Exercise details
Within the listing below, the lines to output run from the one containing "electrons per atom (filled shells, Pd" through the one containing "mean Bader basin volume (Ge): 18.1 Å³"; copy them exactly and nothing else.

Records shown
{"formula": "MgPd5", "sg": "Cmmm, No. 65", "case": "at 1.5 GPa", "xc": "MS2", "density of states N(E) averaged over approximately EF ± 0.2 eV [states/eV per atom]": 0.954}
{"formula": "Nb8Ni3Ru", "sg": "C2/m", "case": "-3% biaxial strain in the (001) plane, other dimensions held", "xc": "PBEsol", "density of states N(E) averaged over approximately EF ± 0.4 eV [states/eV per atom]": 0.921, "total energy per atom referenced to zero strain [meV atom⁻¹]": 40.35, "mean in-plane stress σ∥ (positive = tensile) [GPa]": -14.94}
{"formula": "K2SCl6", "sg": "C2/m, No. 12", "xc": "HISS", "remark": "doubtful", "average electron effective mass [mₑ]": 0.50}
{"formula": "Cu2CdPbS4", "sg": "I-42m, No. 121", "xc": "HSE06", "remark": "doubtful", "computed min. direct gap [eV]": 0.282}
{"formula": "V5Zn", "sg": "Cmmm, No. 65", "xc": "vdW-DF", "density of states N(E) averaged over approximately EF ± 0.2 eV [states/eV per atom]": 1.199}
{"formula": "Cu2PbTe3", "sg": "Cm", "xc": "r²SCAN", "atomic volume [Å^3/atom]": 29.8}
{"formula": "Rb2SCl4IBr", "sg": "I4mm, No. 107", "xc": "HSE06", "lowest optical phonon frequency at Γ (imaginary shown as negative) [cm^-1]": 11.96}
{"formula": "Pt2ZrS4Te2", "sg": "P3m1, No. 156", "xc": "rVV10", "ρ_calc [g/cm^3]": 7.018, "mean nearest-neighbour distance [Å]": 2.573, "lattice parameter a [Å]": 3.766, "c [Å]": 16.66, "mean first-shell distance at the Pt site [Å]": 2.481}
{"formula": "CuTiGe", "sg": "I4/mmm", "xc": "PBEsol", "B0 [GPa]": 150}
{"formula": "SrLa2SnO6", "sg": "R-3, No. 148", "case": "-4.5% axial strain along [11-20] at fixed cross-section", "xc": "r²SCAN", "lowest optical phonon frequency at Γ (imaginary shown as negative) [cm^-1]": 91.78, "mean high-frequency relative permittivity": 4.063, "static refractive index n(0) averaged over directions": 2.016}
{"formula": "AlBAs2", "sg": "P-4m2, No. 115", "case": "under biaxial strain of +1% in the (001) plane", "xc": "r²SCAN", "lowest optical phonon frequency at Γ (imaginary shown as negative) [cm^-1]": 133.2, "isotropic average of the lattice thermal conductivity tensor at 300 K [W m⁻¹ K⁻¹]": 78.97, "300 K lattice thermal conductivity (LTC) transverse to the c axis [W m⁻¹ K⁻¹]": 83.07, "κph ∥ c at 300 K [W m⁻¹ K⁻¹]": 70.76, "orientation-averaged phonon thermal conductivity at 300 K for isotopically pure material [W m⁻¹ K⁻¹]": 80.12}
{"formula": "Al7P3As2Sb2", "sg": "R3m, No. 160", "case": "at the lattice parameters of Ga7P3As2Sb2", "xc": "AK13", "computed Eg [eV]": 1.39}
* * *
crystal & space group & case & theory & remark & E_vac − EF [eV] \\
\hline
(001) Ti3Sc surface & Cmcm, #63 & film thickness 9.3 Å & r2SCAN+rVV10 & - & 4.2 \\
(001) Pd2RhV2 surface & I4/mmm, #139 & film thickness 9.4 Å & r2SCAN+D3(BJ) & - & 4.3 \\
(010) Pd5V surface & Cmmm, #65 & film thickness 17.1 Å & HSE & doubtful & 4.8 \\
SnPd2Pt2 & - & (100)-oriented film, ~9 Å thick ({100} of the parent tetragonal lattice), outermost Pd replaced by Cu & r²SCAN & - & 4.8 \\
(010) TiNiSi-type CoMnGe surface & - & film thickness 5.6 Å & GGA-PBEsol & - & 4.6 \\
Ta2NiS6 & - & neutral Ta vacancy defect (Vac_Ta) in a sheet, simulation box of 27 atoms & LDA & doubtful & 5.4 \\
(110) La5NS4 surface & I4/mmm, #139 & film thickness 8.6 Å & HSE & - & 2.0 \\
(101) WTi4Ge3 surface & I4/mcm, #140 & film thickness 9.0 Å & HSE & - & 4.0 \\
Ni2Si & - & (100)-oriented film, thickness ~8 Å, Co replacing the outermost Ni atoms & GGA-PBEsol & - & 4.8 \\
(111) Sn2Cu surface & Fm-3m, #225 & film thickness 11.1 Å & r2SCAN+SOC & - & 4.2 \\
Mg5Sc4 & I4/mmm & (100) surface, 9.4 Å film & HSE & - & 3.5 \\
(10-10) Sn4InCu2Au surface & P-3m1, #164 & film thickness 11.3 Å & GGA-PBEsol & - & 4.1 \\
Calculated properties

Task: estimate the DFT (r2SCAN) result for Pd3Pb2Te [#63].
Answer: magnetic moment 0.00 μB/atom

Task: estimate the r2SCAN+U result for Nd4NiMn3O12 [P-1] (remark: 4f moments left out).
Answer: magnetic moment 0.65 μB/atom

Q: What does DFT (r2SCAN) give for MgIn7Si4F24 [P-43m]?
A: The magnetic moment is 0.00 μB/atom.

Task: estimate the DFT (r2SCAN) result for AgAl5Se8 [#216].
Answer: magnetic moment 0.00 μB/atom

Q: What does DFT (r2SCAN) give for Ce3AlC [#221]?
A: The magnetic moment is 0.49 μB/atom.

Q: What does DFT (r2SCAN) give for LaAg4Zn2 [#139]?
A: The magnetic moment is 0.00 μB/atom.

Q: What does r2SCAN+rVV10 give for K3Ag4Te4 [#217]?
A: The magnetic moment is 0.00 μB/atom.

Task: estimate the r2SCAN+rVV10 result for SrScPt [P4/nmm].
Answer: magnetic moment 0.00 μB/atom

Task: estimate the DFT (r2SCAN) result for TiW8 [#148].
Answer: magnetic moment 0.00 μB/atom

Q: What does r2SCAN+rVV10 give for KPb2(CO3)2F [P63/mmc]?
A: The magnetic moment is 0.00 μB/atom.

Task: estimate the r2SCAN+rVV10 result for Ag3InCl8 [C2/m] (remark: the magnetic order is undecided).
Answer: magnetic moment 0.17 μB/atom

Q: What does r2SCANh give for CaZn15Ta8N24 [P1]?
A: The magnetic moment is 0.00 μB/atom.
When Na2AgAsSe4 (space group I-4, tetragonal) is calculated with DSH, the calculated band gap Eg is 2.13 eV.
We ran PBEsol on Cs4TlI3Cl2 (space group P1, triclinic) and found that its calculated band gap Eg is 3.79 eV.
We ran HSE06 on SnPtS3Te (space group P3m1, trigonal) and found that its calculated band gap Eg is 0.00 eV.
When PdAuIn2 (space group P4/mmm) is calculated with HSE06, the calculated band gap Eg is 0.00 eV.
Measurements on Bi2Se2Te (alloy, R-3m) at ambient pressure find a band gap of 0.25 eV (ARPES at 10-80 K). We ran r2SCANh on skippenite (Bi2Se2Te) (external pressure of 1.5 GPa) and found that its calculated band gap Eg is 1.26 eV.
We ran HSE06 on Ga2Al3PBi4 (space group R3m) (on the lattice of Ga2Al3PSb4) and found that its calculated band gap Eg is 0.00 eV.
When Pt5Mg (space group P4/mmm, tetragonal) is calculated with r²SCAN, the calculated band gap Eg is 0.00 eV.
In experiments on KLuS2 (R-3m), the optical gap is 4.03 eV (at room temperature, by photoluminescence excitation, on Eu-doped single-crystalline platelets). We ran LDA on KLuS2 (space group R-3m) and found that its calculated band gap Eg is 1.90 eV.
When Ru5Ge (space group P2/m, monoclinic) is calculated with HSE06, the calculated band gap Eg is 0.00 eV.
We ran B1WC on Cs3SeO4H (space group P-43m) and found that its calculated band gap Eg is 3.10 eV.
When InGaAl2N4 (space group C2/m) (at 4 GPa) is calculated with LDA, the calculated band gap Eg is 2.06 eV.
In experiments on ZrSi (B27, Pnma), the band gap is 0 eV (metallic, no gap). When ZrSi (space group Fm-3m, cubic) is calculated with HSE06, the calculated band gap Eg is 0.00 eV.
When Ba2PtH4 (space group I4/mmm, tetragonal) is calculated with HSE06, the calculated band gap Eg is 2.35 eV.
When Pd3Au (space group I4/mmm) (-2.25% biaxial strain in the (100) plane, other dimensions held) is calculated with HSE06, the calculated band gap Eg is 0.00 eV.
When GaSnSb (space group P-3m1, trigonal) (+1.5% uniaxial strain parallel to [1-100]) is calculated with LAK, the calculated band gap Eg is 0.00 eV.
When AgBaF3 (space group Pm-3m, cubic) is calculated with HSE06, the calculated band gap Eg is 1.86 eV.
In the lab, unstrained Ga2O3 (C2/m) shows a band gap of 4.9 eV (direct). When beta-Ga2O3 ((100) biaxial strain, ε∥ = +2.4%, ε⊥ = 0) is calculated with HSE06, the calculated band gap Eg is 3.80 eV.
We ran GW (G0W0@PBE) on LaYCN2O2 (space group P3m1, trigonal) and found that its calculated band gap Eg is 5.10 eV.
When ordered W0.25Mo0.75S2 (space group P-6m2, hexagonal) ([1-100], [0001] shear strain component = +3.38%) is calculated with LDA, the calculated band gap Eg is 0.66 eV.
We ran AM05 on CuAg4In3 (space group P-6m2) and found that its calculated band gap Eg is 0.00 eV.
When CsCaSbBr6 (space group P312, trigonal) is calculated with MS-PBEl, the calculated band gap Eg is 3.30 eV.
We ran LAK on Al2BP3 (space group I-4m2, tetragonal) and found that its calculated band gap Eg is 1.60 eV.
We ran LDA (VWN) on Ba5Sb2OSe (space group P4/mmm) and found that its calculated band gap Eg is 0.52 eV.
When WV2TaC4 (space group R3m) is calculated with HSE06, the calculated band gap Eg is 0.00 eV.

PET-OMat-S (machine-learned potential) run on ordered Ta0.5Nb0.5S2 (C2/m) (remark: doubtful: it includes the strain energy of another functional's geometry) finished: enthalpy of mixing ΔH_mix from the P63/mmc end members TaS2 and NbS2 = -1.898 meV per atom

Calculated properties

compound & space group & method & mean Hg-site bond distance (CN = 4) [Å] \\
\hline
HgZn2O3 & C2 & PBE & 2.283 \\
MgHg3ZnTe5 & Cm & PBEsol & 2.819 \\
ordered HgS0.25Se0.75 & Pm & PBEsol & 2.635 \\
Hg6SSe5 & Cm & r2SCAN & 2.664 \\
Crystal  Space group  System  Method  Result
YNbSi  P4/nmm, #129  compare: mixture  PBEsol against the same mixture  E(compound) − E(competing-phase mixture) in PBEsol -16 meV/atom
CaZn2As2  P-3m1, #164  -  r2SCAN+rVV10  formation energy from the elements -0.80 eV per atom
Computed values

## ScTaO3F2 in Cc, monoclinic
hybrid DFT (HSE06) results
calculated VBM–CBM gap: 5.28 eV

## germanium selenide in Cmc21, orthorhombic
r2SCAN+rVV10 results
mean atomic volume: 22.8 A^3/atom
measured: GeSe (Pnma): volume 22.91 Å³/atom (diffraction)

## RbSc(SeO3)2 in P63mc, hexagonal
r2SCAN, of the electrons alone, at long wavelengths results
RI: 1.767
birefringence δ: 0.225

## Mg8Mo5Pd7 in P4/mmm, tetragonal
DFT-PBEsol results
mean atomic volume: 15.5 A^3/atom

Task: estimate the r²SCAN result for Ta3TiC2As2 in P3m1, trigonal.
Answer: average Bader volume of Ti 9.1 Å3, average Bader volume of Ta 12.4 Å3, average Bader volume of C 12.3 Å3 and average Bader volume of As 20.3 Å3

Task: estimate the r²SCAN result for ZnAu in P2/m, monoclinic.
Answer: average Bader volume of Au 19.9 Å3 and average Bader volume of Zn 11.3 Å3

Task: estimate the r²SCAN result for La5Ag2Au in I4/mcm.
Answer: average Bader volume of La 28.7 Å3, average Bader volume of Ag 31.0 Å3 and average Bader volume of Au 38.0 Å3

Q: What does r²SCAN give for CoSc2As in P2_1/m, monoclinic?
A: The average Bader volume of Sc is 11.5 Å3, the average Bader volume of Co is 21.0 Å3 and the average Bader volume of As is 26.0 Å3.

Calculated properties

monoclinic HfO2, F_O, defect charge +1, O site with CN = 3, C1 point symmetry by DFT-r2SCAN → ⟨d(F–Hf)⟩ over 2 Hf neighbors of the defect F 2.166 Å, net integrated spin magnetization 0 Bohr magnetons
==
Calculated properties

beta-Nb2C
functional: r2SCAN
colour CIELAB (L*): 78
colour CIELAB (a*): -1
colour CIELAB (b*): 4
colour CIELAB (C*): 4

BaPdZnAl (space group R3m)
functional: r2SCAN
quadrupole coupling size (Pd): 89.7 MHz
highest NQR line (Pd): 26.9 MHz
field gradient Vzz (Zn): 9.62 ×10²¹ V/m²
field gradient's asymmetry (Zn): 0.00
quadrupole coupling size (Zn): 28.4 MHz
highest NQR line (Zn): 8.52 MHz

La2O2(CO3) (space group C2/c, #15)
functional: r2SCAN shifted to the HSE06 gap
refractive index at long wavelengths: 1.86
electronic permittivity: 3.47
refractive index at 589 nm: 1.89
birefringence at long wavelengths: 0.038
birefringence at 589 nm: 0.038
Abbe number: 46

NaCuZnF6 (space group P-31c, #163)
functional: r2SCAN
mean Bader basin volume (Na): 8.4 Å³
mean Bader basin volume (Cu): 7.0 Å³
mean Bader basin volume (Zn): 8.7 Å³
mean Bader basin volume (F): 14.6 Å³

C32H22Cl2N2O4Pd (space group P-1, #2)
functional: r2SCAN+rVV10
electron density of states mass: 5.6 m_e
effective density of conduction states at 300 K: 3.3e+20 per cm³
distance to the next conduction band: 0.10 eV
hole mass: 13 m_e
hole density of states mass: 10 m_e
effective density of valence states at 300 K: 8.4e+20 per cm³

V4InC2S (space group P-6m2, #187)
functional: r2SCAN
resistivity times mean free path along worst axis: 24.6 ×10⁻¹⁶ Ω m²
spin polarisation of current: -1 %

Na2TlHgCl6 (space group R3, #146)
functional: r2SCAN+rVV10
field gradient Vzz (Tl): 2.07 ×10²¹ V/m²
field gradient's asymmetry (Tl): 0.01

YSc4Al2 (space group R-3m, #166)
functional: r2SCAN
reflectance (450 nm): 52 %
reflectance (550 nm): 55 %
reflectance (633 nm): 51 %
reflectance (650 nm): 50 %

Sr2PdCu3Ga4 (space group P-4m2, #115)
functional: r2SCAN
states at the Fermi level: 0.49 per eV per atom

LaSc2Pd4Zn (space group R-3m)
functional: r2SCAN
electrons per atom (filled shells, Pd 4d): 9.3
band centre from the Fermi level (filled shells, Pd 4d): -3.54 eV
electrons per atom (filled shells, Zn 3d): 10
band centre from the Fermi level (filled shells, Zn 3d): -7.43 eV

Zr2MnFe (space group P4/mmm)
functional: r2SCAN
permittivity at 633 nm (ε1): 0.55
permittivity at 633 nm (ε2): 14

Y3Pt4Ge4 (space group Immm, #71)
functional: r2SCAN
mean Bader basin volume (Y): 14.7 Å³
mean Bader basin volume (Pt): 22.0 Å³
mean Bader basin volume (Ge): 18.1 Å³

Written solution
electrons per atom (filled shells, Pd 4d): 9.3
band centre from the Fermi level (filled shells, Pd 4d): -3.54 eV
electrons per atom (filled shells, Zn 3d): 10
band centre from the Fermi level (filled shells, Zn 3d): -7.43 eV

Zr2MnFe (space group P4/mmm)
functional: r2SCAN
permittivity at 633 nm (ε1): 0.55
permittivity at 633 nm (ε2): 14

Y3Pt4Ge4 (space group Immm, #71)
functional: r2SCAN
mean Bader basin volume (Y): 14.7 Å³
mean Bader basin volume (Pt): 22.0 Å³
mean Bader basin volume (Ge): 18.1 Å³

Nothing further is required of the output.